The stream-of-consciousness lyrics may sometimes be disturbing, but the arrangements mean they’re also always absurd, if not outright fun. The effect can be surrealist (“Baby’s on fire / Better throw her in the water”), Dadaist (“Birds of prey / With too much to say”), or psychedelic (“Blank Frank is the siren, he’s the air-raid, he’s the crater / He’s on the menu, on the table, he’s the knife and he’s the waiter”) imagery. It means children’s rhymes (“To earn a crooked sixpence you’ll walk many crooked miles”) and pseudo-profundities (“It’s not so much a living hell / It’s just a dying fiction”). It even means phrases that sounded great at the time but would only reveal their retrospective genius decades into the future: “To be a zombie all the time / Requires such dedication”). What is conspicuously absent throughout is anything resembling conventional love songs, blues-rock tropes, or prog-rock philosophical wisdom. There’s something of Sgt. Pepper’s-era Beatles in the sonic and lyrical evocation of music-hall, except that songs like “Paw Paw” and “Dead Finks” have entirely left behind any remnant of earnestness or nostalgia—it’s just one more color on the palette Eno has mixed as we’d never heard it before.

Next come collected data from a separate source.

# Neural-network predictions (not first-principles results)

With ML-r²SCAN, we obtain for Cu2CdSiSe4 [Pmn21] an α$_e$ of 0.23.
With ML-r²SCAN+rVV10 and r²SCAN, we obtain for Lu$_2$Se$_2$S [I4$_1$md, no. 109] an α$_e$ of 1.3.
With ML-r²SCAN, we obtain for LaAg$_2$BiO$_2$Se$_2$ [P4mm, no. 99] an α$_e$ of 1.1.
With ML-r²SCAN, we obtain for Ga$_9$Si$_2$O$_{16}$(BO$_3$) [Cm, no. 8] an α$_e$ of 1.8.
With ML-r²SCAN+rVV10 and r²SCAN, we obtain for ZnP$_2$S$_6$ [R3, no. 146] an α$_e$ of 1.6.
With ML-r²SCAN, we obtain for Lu$_2$(TeO$_4$)$_3$ [R$\bar{3}$, no. 148] an α$_e$ of 2.1.
Calculations on KLi$_2$CuO$_2$ [Pnnm, no. 58] with ML-r²SCAN yield an α$_e$ of 4.
With ML-r²SCAN, we obtain for PrAlO$_3$ [Pnma, no. 62] an α$_e$ of 2.2.
With ML-r²SCAN, we obtain for Ca$_2$ZnGe$_2$O$_7$ [P$\bar{4}$2$_1$m, no. 113] an α$_e$ of 2.7.
With ML-r²SCAN, we obtain for Ba$_2$BiAlO$_6$ [P2$_1$/c, no. 14] an α$_e$ of 1.4.
With ML-r²SCAN, we obtain for TaNbO$_5$ [C2/c, no. 15] an α$_e$ of 2.4.
Calculations on NaZnGa$_2$BiTe$_3$S$_3$ [P2$_1$, no. 4] with ML-r²SCAN+rVV10 and r²SCAN yield an α$_e$ of 1.1.
With ML-r²SCAN, we obtain for Cd$_2$Bi$_2$O$_5$ [P2$_1$/m, no. 11] an α$_e$ of 2.2.
Calculations on Ba$_2$InNbO$_6$ [C2/m, no. 12] with ML-r²SCAN yield an α$_e$ of 3.6.
With ML-r²SCAN, we obtain for LaScAg$_2$S$_2$O$_2$ [C2/c, no. 15] an α$_e$ of 1.9.
With ML-r²SCAN, we obtain for HfV$_2$CoSbO$_{11}$ [Pnc2, no. 30] an α$_e$ of 5.
Calculations on BeBr$_2$ [P6$_3$mc, no. 186] with ML-r²SCAN+rVV10 and r²SCAN yield an α$_e$ of 1.0.
Calculations on Rb$_2$SrAs$_2$O$_7$ [C2/c, no. 15] with ML-r²SCAN yield an α$_e$ of 3.6.
Calculations on K$_3$AgHgSb$_2$ [Pc, no. 7] with ML-r²SCAN yield an α$_e$ of 1.2.
With ML-r²SCAN, we obtain for Ta$_4$Tl$_3$VO$_{14}$ [C2/c, no. 15] an α$_e$ of 3.2.
With ML-r²SCAN, we obtain for monoclinic Li$_3$BN$_2$ an α$_e$ of 2.5.
Calculations on SrCaIn2SiN4 [P-1, triclinic] with ML-r²SCAN yield an α$_e$ of 1.0.
Calculations on Cs$_3$K$_2$SnP$_3$ [P2$_1$/c, no. 14] with ML-r²SCAN+rVV10 and r²SCAN yield an α$_e$ of 1.5.
With ML-r²SCAN, we obtain for GeSi8As7 [P2/m] an α$_e$ of 0.07.
With ML-r²SCAN, we obtain for EuY$_2$TaO$_7$ [Cmcm, no. 63] an α$_e$ of 7.
Calculations on RuCoSeO6 [P312] with ML-r²SCAN+U yield an α$_e$ of 1.3.
Calculations on LiDyS2 [R-3m] with ML-r²SCAN yield an α$_e$ of 1.7.
With ML-r²SCAN, we obtain for NaCa$_4$B$_3$N$_6$ [Im$\bar{3}$m, no. 229] an α$_e$ of 1.8.
With ML-r²SCAN, we obtain for Sr$_2$CrP$_3$ [P$\bar{1}$, no. 2] an α$_e$ of 1.1.
With ML-r²SCAN, we obtain for SrCaTb$_2$ZrO$_7$ [Cmcm, no. 63] an α$_e$ of 3.1.
Calculations on Ba$_4$Nb$_2$SO$_{12}$ [R3m, no. 160] with ML-r²SCAN yield an α$_e$ of 5.
Calculations on NaBiSe$_2$ [R$\bar{3}$m, no. 166] with ML-r²SCAN+rVV10 and r²SCAN yield an α$_e$ of 1.1.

Eno has never left the music scene he broke into and transformed during the early 1970s. He would soon produce David Bowie‘s Berlin trilogy, three masterpieces by Talking Heads, a string of hits by U2, and records by Devo, Ultravox, Paul Simon, and Coldplay, and more. He would collaborate with Robert Fripp, David Byrne, John Cale, Laurie Anderson, and many others. He would more or less invent ambient music. That’s only scratching the surface. Just last year, he released his first vocal-based album in nearly two decades (it charted at #32 in the UK), a “voiceless” remix, a collaboration with DJ and multi-instrumentalist Fred Again, and an EP.
Still, there’s nothing like that initial run of solo pop-rock albums between 1974 and 1977: Taking Tiger Mountain (By Strategy), which feels like a harsher mellow after the speeding highs of Here Come the Warm Jets; the gorgeous ambient electronic pop of Another Green World; and the brilliant motley of Before and After Science. Their songs have not been covered as often as others from the era. However, there are compelling performances from Warm Jets by Elf Power, Of Montreal, Superpitcher, St. Vincent, Volcano Suns, Queens of the Stone Age, Manta Ray, Outrageous Cherry, and Bardo Pond, among others. But the more you listen to Here Come the Warm Jets, the more you hear it everywhere. That influence was especially clear when an all-star line-up of local musicians assembled at Joe’s Pub in New York City in January 2014 to play the album through on the fortieth anniversary of its release.
Here Come the Warm Jets is also a touchstone of Todd Haynes’s star-studded 1997 glam-rock docudrama Velvet Goldmine. Haynes took the queerness that circulated the corridors of glam even as most of its practitioners publicly asserted what we would now term their cis-het bona fides and brought it dramatically centerstage. Goldmine takes place in an alternate 1970s where the ‘Brian Slade’ stage persona Maxwell Demon (named after an early Eno art-school band) filters David Bowie’s Ziggy Stardust through a bit of openly gay cult-American artist Jobriath. Drugged-out American expat ‘Kurt Wild’ scatters bits of Lou Reed glitter over a dollop of Iggy Pop, and Jack Fairy inherits a pendant from proto-pop-star Oscar Wilde. Haynes described Jack as “the Little Richard of glam rock … He’s the ‘real’ thing, which, of course, isn’t real”. Like all the film’s characters, Jack is an amalgam of influences, but no one seeing the film or reading that description would have any doubt that Brian Eno dwelt at the core of the creation. “I met a man who wasn’t there,” goes the old poem quoted in the film. “He wasn’t there again today.” That’s the spirit of Brian Eno through and through, perfectly rendered in Jack’s character.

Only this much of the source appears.